A decade ago, Fritz and I drove around Nova Scotia and visited Fairview Lawn, the "Titanic cemetery" in Halifax.  Over a thousand passengers and crew had died of hypothermia in the frigid water, their bodies borne up by the thick cork slabs in their life jackets.  A few ships were dispatched to pick up the victims (one cable-laying ship found 306) but most other ships relied on reports of the shifting westward movement of the "zone of the floating dead" to avoid the area completely.   Between those brought in by search ships and others who washed up on the Nova Scotia shoreline, Halifax provided a resting place for 150 Titanic dead at Fairview and two other cemeteries, while other remains were transported to relatives if their identity was known .

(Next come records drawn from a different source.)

- Zn(0001) on Ni2Si(100) (Co2Si structure): ML-r2SCAN+rVV10 (remark: this method failed a lab check) ideal work of separation (W_sep) 2.4 J m⁻²
- Li5Mo4Ta5Ti10 (C2/c): ML-r2SCAN+rVV10 bulk modulus K 99 GPa
- Pd2MnSb (I4/mmm): ML-r2SCAN, from the Fermi surface mean intraband plasma frequency 4.8 eV
- Au4FP2Y (Cmmm): ML-r2SCAN+rVV10 bulk modulus K 105 GPa
- amorphous SiO2–HfO2 dielectric stack incorporating a layer of Pa–Po–O with cation fractions of 75% Pa and 25% Po: ML-r2SCAN meta-GGA (remark: a learned potential made the glass; this method failed a lab check; the HfO2 is largely crystalline) Vth shift -0.61 V
- amorphous As10Ge9Si10Te71: ML-r2SCAN+D3 (remark: a learned potential made the glass) formation energy E_f 0.1 eV/atom
- S2Se10Ta5Ti (Imma), Se diffusion via vacancies, path: the easiest: ML-r2SCAN+rVV10 on a learned potential's paths migration energy barrier 1.4 eV
- In0.25Al0.1875Ga0.5625As/Al0.4375Ga0.5625As0.75P0.25 heterojunction on a (001) In0.0625Al0.9375As substrate: ML-HSE06 + spin-orbit coupling (remark: this method failed a lab check) valence band offset of In0.25Al0.1875Ga0.5625As with respect to Al0.4375Ga0.5625As0.75P0.25 0.2 eV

But one man wasn't washed ashore, nor was he picked up floating in the icy North Atlantic.  He didn't hang back to give his seat to a woman, nor did he join the men of his social class in the First Class Lounge for cigars, whiskey and comraderie while waiting to face the end with stiff upper lips like gentlemen. 

He was Bruce Ismay, Director of the White Star Line that owned and operated the Titanic.  He simply climbed into one of the last boats and took a seat in it.  About an hour later he turned away, unable to look as the stern section hung vertically for a few seconds against the star-filled sky and then plunged to the bottom in a futile search for its lost forward section.  On the rescue ship, he isolated himself in the Doctor's cabin and subsisted on opiates for three days until the Carpathia docked in New York City.

Bruce Ismay gave testimony at the Inquests held by the U.S. Senate and the British Board of Trade, being savaged for cowardice by the public and Press on both sides of the Atlantic.  Accounts by eyewitnesses repeatedly suggested that he had urged Captain Smith to run the Titanic at top speed no matter what, ignoring or suppressing iceberg warnings from other ships.  He resigned as head of the White Star Line a year after the disaster and went to ground in a country house in Ireland, trying to disappear as completely from pubic view as possible.  He died in 1937.

I must have read Walter Lord's book a half dozen times as a kid.  The story and the way people behaved as the crisis developed fascinated me.  There was an air of high Greek Tragedy about the event -- the largest and most luxurious ocean-going vessel ever built, arrogantly declared immune to the ever-present danger of the sea, had been struck down on its first voyage, taking with it some of the wealthiest and most powerful people in the world at that time.

But there was one other part of the book that astonished; in the introduction, Lord revealed that fourteen years BEFORE the sinking of the Titanic, American author and inventor Morgan Andrew Robertson had written an eerily prescient novella.  Here is a (slightly edited) section of the Wikipedia entry:  "Morgan Andrew Robertson (September 30, 1861–March 24, 1915) was a well-known American author of short stories and novels.  He is best known for his short novel "Futility," first published in 1898.  This story features an enormous British passenger liner called the Titan which, deemed unsinkable, carries an insufficient number of lifeboats.  On a voyage in the month of April, the Titan hits an iceberg and sinks in the North Atlantic, resulting in the loss of almost everyone on board, including the cream of international society.  There are some strong similarities to the real-life sinking of the RMS Titanic."

A very interesting post! I visited the Titanic exhibit at Maritime Museum of the Atlantic in Halifax last September with my daughter. It was very poignant.... especially the personal effects and details of the passengers who died.
Fascinating. And those sonar images are amazing.
well done, indeed.
Truly fascinating, albeit tragic, event.